AIM OF THE EXERCISE → Set down exactly the lines of the listing below that begin at the one containing "O -8.524 -0.875 7.099" and end at the last line, both included.

DATA IN THIS EXERCISE →
Zr 14.538 -0.23 -1.562
Zr 9.475 -0.132 -1.628
Zr 4.226 -0.163 -1.524
O 8.344 -2.495 -1.348
Zr 6.209 -2.793 -1.086
Zr 6.501 2.411 -1.108
O 3.066 -1.731 -0.786
O 8.217 3.561 -0.84
O 4.919 1.294 -0.117
O 10.085 1.285 -0.145
O 10.348 -1.28 0.038
O 5.366 -1.236 0.115
O 7.177 -3.437 0.77
O 12.412 1.715 0.798
O 7.249 1.785 0.806
Zr 8.979 -2.493 1.14
Zr 8.989 2.842 1.085
Zr 0.845 0.193 1.457
Zr 6.1 0.243 1.5
Zr 11.182 0.205 1.492
O 7.822 -0.883 1.693
O 12.913 -0.894 1.793
O 7.808 4.384 1.776
O 2.589 -0.797 1.899
O 9.619 -3.885 2.522
O 4.534 1.338 2.514
O 9.634 1.334 2.48
O 4.988 -1.361 2.722
O 10.12 -1.37 2.717
O 10.112 3.87 2.731
O 6.827 0.856 3.43
Zr 8.56 -0.211 3.699
Zr 3.53 -0.249 3.755
Zr 5.633 2.384 4.146
Zr 5.665 -2.835 4.156
O 7.387 -1.747 4.421
O 7.338 3.489 4.433
O 9.184 -3.963 5.134
O 9.204 1.264 5.117
O 4.094 1.223 5.194
O 4.581 -1.29 5.371
O 6.377 1.749 6.074
Zr 8.1 -2.387 6.337
Zr 8.103 2.82 6.351
Zr 5.215 0.202 6.798
O 6.93 -0.869 7.068

A periodic cell (NO47Zr24, charge +1), relaxed in r2SCAN:
72
Lattice="6.0144 -5.2253 -5.2696 6.0144 5.2253 -5.2696 3.4302 0 10.5104" pbc="T T T"
O 8.601 0.944 -7.117
Zr 10.302 -0.215 -6.794
Zr 7.343 -2.812 -6.383
Zr 7.357 2.403 -6.393
O 9.062 -1.724 -6.104
O 10.839 1.341 -5.367
O 6.251 -1.264 -5.177
O 11.362 -1.329 -5.211
O 6.226 3.953 -5.214
O 8.045 -3.479 -4.408
O 8.046 1.811 -4.421
Zr 9.802 -2.414 -4.178
Zr 9.781 2.86 -4.113
Zr 12.084 0.155 -3.901
Zr 6.909 0.226 -3.758
O 8.65 -0.848 -3.505
O 10.486 1.336 -2.797
O 5.328 1.36 -2.761
O 5.534 -3.885 -2.743
O 5.786 -1.31 -2.555
O 10.992 -1.344 -2.59
O 5.868 3.899 -2.546
O 12.87 0.96 -2.017
O 7.644 0.824 -1.834
O 2.511 0.894 -1.822
Zr 9.416 -0.203 -1.598
Zr 14.525 -0.209 -1.633
Zr 4.22 -0.195 -1.535
Zr 6.403 -2.714 -1.099
Zr 6.491 2.371 -1.129
O 8.254 -1.771 -0.889
O 8.28 3.35 -0.884
O 3.016 -1.656 -0.739
N 7.425 -4.538 -0.559
O 10.11 1.263 -0.157
O 4.891 1.248 -0.111
O 5.387 -1.283 0.122
O 10.589 -1.246 0.068
O 7.428 -3.61 0.617
O 12.457 1.705 0.723
O 7.235 1.699 0.79
Zr 9.096 -2.321 1.06
Zr 8.974 2.782 1.065
Zr 0.828 0.144 1.387
Zr 6.029 0.215 1.531
Zr 11.261 0.247 1.491
O 7.756 -0.958 1.786
O 12.983 -0.856 1.802
O 7.777 4.291 1.763
O 2.56 -0.735 1.958
O 9.65 -3.847 2.465
O 4.438 1.334 2.537
O 9.663 1.327 2.471
O 4.936 -1.345 2.744
O 10.152 -1.314 2.706
O 10.109 3.884 2.708
O 6.83 0.891 3.395
Zr 8.546 -0.219 3.691
Zr 3.371 -0.215 3.866
Zr 5.64 -2.849 4.086
Zr 5.641 2.402 4.106
O 7.346 -1.701 4.437
O 7.332 3.53 4.418
O 9.176 -3.959 5.072
O 4.098 1.301 5.148
O 9.208 1.273 5.095
O 4.525 -1.252 5.362
O 6.401 1.735 6.042
Zr 8.121 -2.375 6.315
Zr 8.095 2.821 6.329
Zr 5.2 0.223 6.774
O 6.893 -0.911 7.079

A periodic cell (NO95Zr48, charge -1), relaxed in r2SCAN:
144
Lattice="-4.2916 10.4506 -5.2504 -4.2916 -10.4506 -5.2504 -6.8758 0 10.5295" pbc="T T T"
Zr -7.652 0.252 -8.924
O -8.794 -1.365 -7.758
O -6.929 -4.367 -7.055
N -6.948 0.872 -7.046
Zr -10.335 -0.208 -6.77
Zr -8.095 2.364 -6.36
Zr -8.107 -2.832 -6.348
O -6.358 -1.794 -6.073
O -6.378 3.526 -6.033
O -4.533 -9.164 -5.372
O -4.529 -3.96 -5.367
O -4.511 1.284 -5.351
O -4.531 6.495 -5.363
O -9.704 1.268 -5.343
O -9.196 -1.27 -5.129
O -7.363 -3.483 -4.416
O -7.385 1.789 -4.366
O -7.359 6.972 -4.43
Zr -5.625 -7.618 -4.149
Zr -10.772 -2.388 -4.141
Zr -5.622 -2.393 -4.15
Zr -5.63 2.838 -4.146
Zr -5.619 8.065 -4.146
Zr -8.54 -5.005 -3.715
Zr -3.388 -5.006 -3.729
Zr -8.538 0.231 -3.725
Zr -3.386 0.22 -3.727
Zr -3.385 5.444 -3.729
Zr -8.541 5.451 -3.718
O -6.812 -6.095 -3.435
O -11.955 -0.865 -3.435
O -6.802 -0.859 -3.447
O -6.804 4.376 -3.427
O -5.049 -9.1 -2.75
O -10.116 -3.878 -2.727
O -4.961 -3.88 -2.736
O -10.116 1.35 -2.722
O -4.962 1.342 -2.73
O -4.961 6.562 -2.739
O -4.481 -6.561 -2.522
O -9.629 -1.345 -2.502
O -4.481 -1.341 -2.503
O -9.631 3.885 -2.489
O -4.48 3.88 -2.506
O -7.79 -4.356 -1.793
O -2.631 -4.341 -1.813
O -12.933 0.871 -1.798
O -7.797 0.859 -1.783
O -2.633 0.873 -1.8
O -7.79 6.099 -1.788
Zr -6.048 -5.446 -1.515
Zr -11.201 -0.22 -1.511
Zr -6.056 -0.217 -1.517
Zr -6.053 5.01 -1.516
Zr -8.969 -2.831 -1.09
Zr -3.816 -2.826 -1.099
Zr -8.972 2.392 -1.085
Zr -3.82 2.393 -1.098
Zr -8.967 7.623 -1.084
O -7.242 -6.964 -0.809
O -12.379 -1.75 -0.811
O -7.235 -1.745 -0.812
O -2.087 -1.734 -0.817
O -7.238 3.483 -0.808
O -2.088 3.485 -0.823
O -7.238 8.712 -0.806
O -10.539 -3.96 -0.1
O -5.393 -3.943 -0.111
O -10.544 1.266 -0.098
O -5.401 1.27 -0.107
O -10.545 6.497 -0.095
O -5.395 6.494 -0.104
O -10.06 -6.49 0.132
O -4.939 -6.459 0.141
O -10.055 -1.265 0.124
O -4.912 -1.262 0.123
O -10.06 3.962 0.137
O -4.912 3.959 0.123
O -8.22 -8.699 0.835
O -13.365 -3.49 0.84
O -8.217 -3.477 0.834
O -13.347 1.744 0.799
O -8.219 1.747 0.837
O -3.082 1.751 0.823
O -8.217 6.971 0.837
Zr -6.478 -7.612 1.114
Zr -11.627 -2.393 1.122
Zr -6.483 -2.39 1.112
Zr -11.637 2.834 1.124
Zr -6.488 2.834 1.114
Zr -9.399 -5.001 1.544
Zr -9.402 0.216 1.545
Zr -4.249 0.222 1.535
Zr -9.405 5.45 1.548
O -7.667 -6.087 1.823
O -12.806 -0.888 1.802
O -7.66 -0.866 1.82
O -2.528 -0.874 1.811
O -12.822 4.354 1.837
O -7.668 4.361 1.821
O -10.979 -3.885 2.535
O -5.824 -3.874 2.524
O -5.827 1.349 2.523
O -10.953 1.356 2.528
O -10.975 6.579 2.533
O -10.466 -1.355 2.742
O -10.49 -6.566 2.757
O -5.341 -1.345 2.754
O -10.492 3.888 2.769
O -5.344 3.881 2.753
O -10.488 9.113 2.763
O -8.648 -4.345 3.463
O -8.64 0.872 3.466
O -3.511 0.863 3.461
O -8.65 6.096 3.466
Zr -6.916 -5.438 3.745
Zr -12.118 -0.193 3.742
Zr -6.913 -0.218 3.743
Zr -6.917 5.008 3.744
Zr -12.066 -5.446 3.753
Zr -12.069 5.008 3.762
Zr -9.828 -8.057 4.168
Zr -9.841 -2.818 4.171
Zr -9.831 2.392 4.176
Zr -4.678 2.395 4.163
Zr -9.834 7.627 4.179
O -8.094 -6.957 4.447
O -8.096 -1.739 4.454
O -8.093 3.484 4.452
O -6.252 1.269 5.152
O -10.92 -6.49 5.385
O -10.919 -1.272 5.41
O -5.77 -1.265 5.385
O -10.909 3.963 5.394
O -10.933 9.172 5.387
O -9.077 -3.48 6.093
O -9.065 1.739 6.096
Zr -7.349 -2.388 6.377
Zr -7.341 2.834 6.373
Zr -5.106 0.224 6.79
O -8.524 -0.866 7.085
O -8.525 4.354 7.081
O -6.68 1.346 7.782
Zr -7.769 -0.213 9.015

A periodic cell (NO95Zr48, charge +1), relaxed in r2SCAN:
144
Lattice="-4.2916 10.4506 -5.2504 -4.2916 -10.4506 -5.2504 -6.8758 0 10.5295" pbc="T T T"
Zr -7.775 0.092 -8.963
O -8.775 -1.333 -7.732
N -6.654 1.231 -7.42
O -6.919 -4.328 -7.054
Zr -10.381 -0.217 -6.733
Zr -8.124 2.426 -6.373
Zr -8.117 -2.831 -6.322
O -6.432 -1.63 -6.047
O -6.436 3.61 -5.991
O -4.534 -3.953 -5.364
O -4.499 1.259 -5.372
O -9.679 1.283 -5.346
O -4.534 6.484 -5.349
O -9.214 -1.264 -5.111
O -7.258 1.594 -4.608
O -7.338 -3.49 -4.443
O -7.364 6.929 -4.433
Zr -5.622 2.83 -4.169
Zr -5.609 -7.612 -4.128
Zr -10.78 -2.384 -4.114
Zr -5.62 -2.372 -4.144
Zr -5.664 8.021 -4.14
Zr -8.537 -5.001 -3.715
Zr -3.374 -4.99 -3.719
Zr -8.531 0.222 -3.721
Zr -3.384 0.215 -3.729
Zr -8.554 5.427 -3.693
Zr -3.392 5.44 -3.722
O -6.809 -6.109 -3.429
O -11.963 -0.851 -3.402
O -6.83 -0.906 -3.394
O -6.85 4.279 -3.383
O -4.987 -9.128 -2.717
O -10.109 -3.877 -2.721
O -4.968 -3.867 -2.734
O -10.108 1.34 -2.713
O -4.944 1.346 -2.739
O -4.967 6.57 -2.722
O -4.486 -6.545 -2.505
O -9.632 -1.332 -2.486
O -4.482 -1.331 -2.503
O -9.658 3.873 -2.464
O -4.476 3.884 -2.503
O -7.781 -4.34 -1.8
O -2.628 -4.313 -1.822
O -7.747 0.935 -1.849
O -2.605 0.886 -1.809
O -7.779 6.101 -1.793
O -12.975 0.879 -1.693
Zr -6.063 -5.434 -1.505
Zr -11.214 -0.207 -1.484
Zr -6.051 -0.212 -1.511
Zr -6.054 4.992 -1.504
Zr -8.964 -2.816 -1.085
Zr -3.834 -2.829 -1.099
Zr -8.966 2.392 -1.072
Zr -3.806 2.395 -1.099
Zr -8.977 7.601 -1.078
O -7.249 -6.951 -0.779
O -12.387 -1.751 -0.8
O -7.245 -1.714 -0.778
O -2.112 -1.727 -0.799
O -7.249 3.502 -0.769
O -2.055 3.476 -0.806
O -7.254 8.709 -0.779
O -12.445 3.394 -0.65
O -5.401 -3.955 -0.097
O -10.533 -3.95 -0.097
O -10.561 1.281 -0.068
O -5.371 1.276 -0.103
O -10.55 6.481 -0.082
O -5.393 6.495 -0.092
O -10.055 -6.483 0.136
O -4.922 -6.489 0.147
O -10.06 -1.262 0.135
O -4.907 -1.268 0.132
O -4.897 3.954 0.129
O -10.067 3.955 0.163
O -13.366 -3.5 0.836
O -8.205 -3.493 0.842
O -8.194 1.719 0.821
O -3.022 1.713 0.813
O -8.217 6.973 0.849
O -8.221 -8.712 0.86
Zr -6.489 -7.624 1.13
Zr -11.632 -2.406 1.113
Zr -6.469 -2.402 1.13
Zr -6.473 2.833 1.122
Zr -11.565 2.86 1.233
Zr -9.39 -4.992 1.54
Zr -9.36 0.206 1.544
Zr -4.242 0.218 1.537
Zr -9.383 5.456 1.557
O -13.413 1.765 1.72
O -12.837 -0.903 1.806
O -7.647 -0.888 1.843
O -2.517 -0.89 1.843
O -7.663 4.349 1.836
O -7.706 -6.145 1.896
O -12.784 4.403 1.851
O -10.965 -3.881 2.537
O -5.845 -3.911 2.549
O -10.871 1.346 2.541
O -5.811 1.341 2.526
O -10.958 6.583 2.545
O -10.509 -6.558 2.742
O -5.323 -1.361 2.763
O -10.494 -1.337 2.762
O -10.483 3.885 2.785
O -5.33 3.884 2.756
O -10.491 9.115 2.775
O -8.667 -4.393 3.499
O -8.607 0.863 3.477
O -3.5 0.878 3.466
O -8.638 6.092 3.47
Zr -12.034 -0.219 3.709
Zr -6.9 5.015 3.746
Zr -6.946 -5.479 3.792
Zr -12.086 -5.42 3.761
Zr -6.893 -0.224 3.758
Zr -12.078 5.032 3.774
Zr -9.894 -7.987 4.078
Zr -9.823 -2.826 4.184
Zr -9.802 2.378 4.187
Zr -4.682 2.4 4.175
Zr -9.826 7.609 4.175
O -8.084 -1.754 4.455
O -8.086 3.489 4.457
O -11.237 -9.189 5.186
O -6.242 1.27 5.162
O -10.895 -6.503 5.392
O -10.916 -1.281 5.399
O -5.764 -1.269 5.4
O -10.924 3.943 5.401
O -10.967 9.122 5.383
O -9.079 -3.473 6.094
O -9.065 1.734 6.096
Zr -7.34 -2.394 6.383
Zr -7.356 2.84 6.355
Zr -5.112 0.213 6.811
O -8.524 -0.875 7.099
O -8.534 4.359 7.093
O -6.694 1.359 7.77
Zr -7.777 -0.234 9.003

OUTPUT FOR THIS EXERCISE →
O -8.524 -0.875 7.099
O -8.534 4.359 7.093
O -6.694 1.359 7.77
Zr -7.777 -0.234 9.003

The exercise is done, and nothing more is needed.